Electrical, magnetic and Mössbauer properties of cadmium - cobalt ferrites prepared by the tartarate precursor method

Abstract

Six samples of the system Cd1−xCoxFe2O4 were prepared by the tartarate precursor method with x = 0.0, 0.2, 0.4, 0.6, 0.8 and 1.0. The formation of ferrispinels were studied by X-ray powder diffraction, infrared spectroscopy, electrical conductivity, thermoelectric power, magnetic hysteresis, initial magnetic susceptibility and Mossbauer spectroscopy. The data of the temperature variation of the direct current electrical conductivity showed a definite kink (∼390°C) except x = 0.0 and 0.2, which corresponds to the ferrimagnetic to paramagnetic transitions. Magnetic properties of the samples with x ≥ 0.6 showed definite hysteresis loops. The observed low magnetic moment can be explained in terms of the non collinear spin arrangement. A well defined hyperfine Zeeman spectra are observed for samples with x ≥ 0.6 at room temperature and resolved into two sextets corresponding to octahedral and tetrahedral sites.
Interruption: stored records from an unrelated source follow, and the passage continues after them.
Calculated properties

With r2SCAN, we obtain for a substrate-free layer, 1.95 nm thick, parallel to the (001) plane of tetragonal MoSi$_2$ (I4/mmm) (slab of 15 atomic layers cleaved to leave Si 1.29 Å above the underlying Mo plane on each face) a N(E$_F$) of 0.113 states/(eV atom).

With transition-state theory on r2SCAN+rVV10, we obtain for (2,4-dimethylpentadienyl)(ethylcyclopentadienyl)ruthenium adsorbed on amorphous Al2O3 with 7.2 OH per nm² (1.11 nm² cell, gas at 10 Pa) (remark: not checked against measurements; one patch of a glass that a learned potential made; the slab has a lower form) a log10 of the equilibrium fractional coverage by the intact molecule at 250 °C, ignoring reactions of -3.3.

With LC-ωPBE-D3(BJ)/SMD//B3LYP-D4 with no outer waters and a literature proton hydration energy, we obtain for the conversion of aqueous [Sn(OH)$_6$]²⁻ to [SnCl(OH)$_5$]²⁻ and H$_2$O by H⁺ and Cl⁻ ions (remark: not checked against measurements, and ωB97M-V/SMD's mean absolute error on binding constants is 8.1 log units) a log K at 25 °C of 15.9.

Calculations on CH3I adsorbed on Si-terminated C49-TiSi2(021) (axes a < c < b) with rev-vdW-DF2 yield an adsorption-induced change in zero-point energy of 0 eV, a net QTAIM charge on the adsorbate of -0.06 e, an adsorbate-induced work function change, one adsorbate per 1.36 nm² of -0.45 eV and a highest-frequency harmonic mode of the adsorbate of 3100 cm^-1.

With r2SCAN+rVV10, we obtain for the etch step *Hf + *NH2 + HCl(g) → *Hf-Cl + NH3(g) (HCl turning NH2 into NH3) on aminated (001) surface of monoclinic HfO$_2$, with 3.8 bridging NH$_2$ and 3.8 bridging OH per nm² (cell area 1.06 nm²) (remark: the surface is metastable, as it has a lower form) a ZPE correction to E$_{ads}$ before reaction of 0.06 eV and a zero-point energy correction to the reaction energy, from separated reactants to separated products of 0.04 eV.

With r2SCAN (VASP), we obtain for substitutional Sc on the Si site at the (4,4) quadruple Shockley stacking fault on the (0001) plane in hexagonal SiC (P6$_3$mc) (4H polytype, Zhdanov notation read towards the Si face, charge state -1, referenced to its bulk cubic site on the lower-energy side of the polar fault) (remark: not checked against measurements; uncertain by about 0.01 eV from the potential step across the fault) a relative energy of the site in a hexagonally stacked layer 0.9 Å from the fault centre towards the anion-terminated face of 0.383 eV, a site energy at 1.6 Å from the fault center toward the cation face (cubic stacking) of 0.148 eV, a site energy E$_{site}$ in cubic (ABC) stacking at a distance of 3.5 Å from the central plane of the fault in the anion-face direction of 0.395 eV, a site energy at 4.1 Å from the fault center toward the cation face (cubic stacking) of 0.359 eV and a site energy ΔE in a hexagonal (h) stacking environment, 14.2 Å from the centre of the planar defect towards the cation-terminated face of 0.257 eV.

With LAK on r2SCAN geometries, we obtain for a Zn atom (bonded to 3 O; 3.68 Å from the defect) at an O vacancy holding two H (charge 0; as two H on metals; the missing O was bonded to 2 In, 1 Ga and 1 Zn; nearest metals Zn at 2.0 Å, Ga at 2.4 Å, In at 2.5 Å, In at 2.5 Å and Ga at 3.3 Å) in amorphous InGaZnO4 of low density (4.75 g/cm³) (remark: such values missed their lab check; a learned potential made the glass) a nuclear quadrupole coupling constant C_Q of ⁶⁷Zn of -48.7 MHz.

Calculations on the gas-phase dissociative electron attachment e⁻ + SnH2(NCMe) → SnH(NCMe) + H⁻ (NCMe: acetonitrile) with r2SCAN-D4//ωB97X-D3(BJ) (remark: not checked against measurements) yield a 0 K thermochemical limit for the reaction of 1.92 eV.

With RPBE on r2SCAN geometries, we obtain for Ir_Ti substitutional defect in amorphous Ru$_{50}$Ti$_{50}$ (site-averaged) (remark: the same calculation in r2SCAN missed its lab check; a learned potential made the glass; only 1 site gave a value; sites were chosen for an easy hop of the host's atom) a vacancy-assisted diffusion activation energy measured from the Ti self-diffusion value (difference of migration barriers, less the binding to the vacancy) of 0.39 eV.

Calculations on a complex of an oxygen atom occupying a nitrogen lattice site and a germanium atom occupying an aluminum lattice site in AlN (lowest-energy configuration for each charge state) with r2SCAN (remark: not checked against measurements) yield a relaxation volume in charge state -2 with the Fermi level at the valence band maximum of 13.3 Å³, a relaxation volume ΔV$_{rel}$ of the -2 charge state, Fermi energy at the conduction band edge of -0.2 Å³, a slope of defect formation energy vs. (001) biaxial tensile strain, charge state -2, Fermi level at VBM of -382 meV/%, a strain derivative of the defect formation energy for uniaxial stress along [100] (tensile strain positive), charge state -2, E$_F$ at the VBM, minimum over defect orientations of -156 meV/% and a max. dE_f/dε over orientations (uniaxial stress ∥ [100], tensile ε > 0, q = -2, E$_F$ = E$_{VBM}$) of -96 meV/%.

Calculations on HfCl4 adsorbed on a full inhibitor layer of acetic acid (bound by AcOH → C2H3O2* + ½ H2; 6.8 per nm²), less one molecule per cell, on clean cobalt (0001) surface (supercell area of 1.47 nm²) with transition-state theory on optB88-vdW//r2SCAN+rVV10 (remark: not checked against measurements; the inhibitors move aside, over an unknown barrier; with estimated vibrations) yield an Arrhenius parameter E$_a$ of molecular desorption at 250 °C of 2.34 eV, a log10 k$_{des}$ (k$_{des}$ in s⁻¹) for desorption of the intact molecule at 150 °C of -10.3, a log10 k$_{des}$ (k$_{des}$ in s⁻¹) for desorption of the intact molecule at 250 °C of -5.0 and a log10 k$_{des}$ (k$_{des}$ in s⁻¹) for desorption of the intact molecule at 350 °C of -1.4.

Calculations on the reaction Cl* + H* → HCl(g) (recombinative desorption) at the two atoms of one dimer (Si-Cl and Si-H) on otherwise clean (2×1)-Si(001) with a lone Sb atom right below the active site (surface supercell of 2.36 nm²) with HSE06-D3(BJ)//r2SCAN+rVV10 (remark: r2SCAN+rVV10 missed its lab check on barriers; a lower path may exist; its electronic state is in doubt; no saddle was found) yield an activation energy of 2.92 eV.

Calculations on the reaction O-Si(OEt)3* + H2O → O-Si(OH)(OEt)2* + EtOH (co-reactant's ligand exchange; following O-H* + Si(OEt)4 → O-Si(OEt)3* + EtOH; the grafted Si is bonded to one O of the surface) on amorphous SiO$_2$ with an areal OH density of 4.1 groups/nm² (surface supercell of 1.45 nm²) with transition-state theory on HSE06-D3(BJ)//r2SCAN+rVV10 (remark: r2SCAN+rVV10 missed its lab check on barriers; a higher saddle may lie on the way; a lower path may exist; one patch of a glass that a learned potential made) yield a common logarithm of the rate constant in s⁻¹ for the adsorbed reactant to cross the barrier at 300 °C of 1.9 and a common logarithm of the rate constant in s⁻¹ for the adsorbed reactant to cross the barrier at 400 °C of 3.2.

With CCSD(T)//ωB97X-D3(BJ), we obtain for gaseous GaH3(OMe2) (name: (dimethyl ether)trihydridogallium) (remark: not checked against measurements; the ion is at best metastable; a dipole-bound anion wouldn't show in this basis) an AEA (anion consists of loosely bound fragments) of -0.18 eV.

Calculations on the gas-phase dissociative ionization e⁻ + GeBrI3 → GeI3 + Br⁺ + 2 e⁻ with ωB97M-V//ωB97X-D3(BJ) (remark: not checked against measurements) yield a 0 K thermochemical limit for the reaction of 14.56 eV.

With harmonic transition-state theory on optB88-vdW//rev-vdW-DF2, we obtain for the surface reaction CH$_3$NC(CH$_3$)NCH* + O* ⟶ CH$_3$NC(CH$_3$)NC* + OH* on the Cu(111) slab (remark: the same calculation in rev-vdW-DF2 missed its lab check on barriers) a log10 of the forward rate constant in site⁻¹ s⁻¹ at 200 °C and unit coverages of 5.8, a log10 of the forward rate constant in site⁻¹ s⁻¹ at 300 °C and unit coverages of 7.1, a log10 of the forward rate constant in site⁻¹ s⁻¹ at 400 °C and unit coverages of 8.0 and a log10 k$_b$ (s⁻¹ per site, unit coverages) at 300 °C of 2.8.

With ωB97X-D3(BJ), we obtain for the activated complex of the insertion SnCl$_4$(g) + SiCl$_2$(g) → Sn(SiCl$_3$)Cl$_3$(g) (singlet reaction channel) a breaking tin–chlorine bond distance of 2.41 angstrom, a Sn-Cl Mayer bond order (breaking bond) of 0.73, a r_Sn–Si (forming bond) of 2.74 angstrom, a Mayer bond index for the forming Sn-Si bond of 0.57, a r_Si–Cl (forming bond) of 2.72 angstrom and a Mayer bond index for the forming Si-Cl bond of 0.38.

Calculations on the complex formation equilibrium [Bi(NH$_3$)$_2$(H$_2$O)$_6$]³⁺ + NH$_3$ ⇄ [Bi(NH$_3$)$_3$(H$_2$O)$_3$]³⁺ + 3 H$_2$O in aqueous medium with ωB97M-V/SMD//B3LYP-D4 with 12 explicit outer waters (remark: this method missed its lab check; the method's mean absolute error on like measurements is 1.8 log units) yield a decadic logarithm of the complexation constant at 25 °C of 0.5 and a standard Gibbs free energy of reaction at 25 °C of -3.1 kJ mol⁻¹.

With optB88-vdW//rev-vdW-DF2, we obtain for *MoO(H$_2$O)(NH) → *MoO(NH) + *H$_2$O on β-Mo$_2$N(001) (Mo/N-terminated) (remark: this method puts whole depositions too far uphill) an energy of reaction with all species adsorbed separately of -0.06 eV.

Calculations on Si–N bond cleavage in Si(CH$_3$)$_2$(NH$_2$)-NHSiH$_3$ (a cluster model of SiCN) by OH⁻ in aqueous solution (extra explicit waters: 3, etchant: 1 M, mechanism: associative) with PBE0-D3(BJ)/SMD//B3LYP-D4 (remark: this method missed its lab check; ωB97M-V's Si-N barriers are far below those from measured etch rates) yield an effective activation Gibbs energy at 25 °C (maximum rise above the lowest preceding minimum, reactants included) of 84.2 kJ mol⁻¹ and a log10 of the Eyring rate constant per bond (s⁻¹) at 25 °C and 1 M etchant of -2.0.

With HSE06, we obtain for wurtzite AlN with Sc on 4.17% of the cation sites (stress-free, one quasi-random Al46Sc2N48 cell) (remark: the same calculation in r2SCAN+rVV10 missed its lab check) an electromechanical coupling coefficient k_t² of 8.1 %.

With r2SCAN+rVV10, we obtain for HF on Si$_{0.5}$Ge$_{0.5}$(100) whose Si–Ge dimers carry OH on Si and H on Ge, alternating sides along the row (intact molecule, surface coverage 0.82 nm^-2) (remark: one random arrangement of the alloy) a shortest H-bond distance r(H···O), adsorbate F-H donor of 1.56 angstrom and a largest change in F–H bond distance upon adsorption of 0.044 angstrom.

Calculations on Si at the coincidence interface of Cu(111) with N-terminated TiN(111) (substituting for Cu 0.8 Å from the interface plane, one solute atom per 0.66 nm², matched at 4:3 surface cells, rotated by 30°, TiN strained by -2.4% and -2.4%) with r2SCAN (remark: not checked against measurements; an idealized interface, with no sites tried inside the TiN) yield a dopant or impurity segregation energy, bulk Cu substitutional site as zero (negative if trapped) of 0.17 eV.

With r2SCAN+rVV10//rev-vdW-DF2, we obtain for SiF2 adsorbed on Si-terminated TaSi2(10-12) (remark: the same calculation in rev-vdW-DF2 missed its lab check on binding energies) a harmonic-oscillator adsorption free energy at 10 Pa, 200 °C of -0.85 eV, a harmonic-oscillator adsorption free energy at 10 Pa, 300 °C of -0.61 eV and a harmonic-oscillator adsorption free energy at 10 Pa, 400 °C of -0.36 eV.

The electrical, magnetic and Mossbauer properties suggest that, a canted spin arrangement upto x = 0.8 and Neel's configuration above this composition. The probable ionic configuration for the system is suggested as $$\left( {{\text{Cd}}_{{\text{1 - }}x}^{{\text{2 + }}} {\text{Fe}}_x^{3 + } } \right)_{\text{A}} \left[ {{\text{Fe}}_{{\text{2 - }}x}^{{\text{3 + }}} {\text{Co}}_x^{{\text{2 + }}} } \right]_{\text{B}} {\text{O}}_{\text{4}}^{{\text{2 - }}} .$$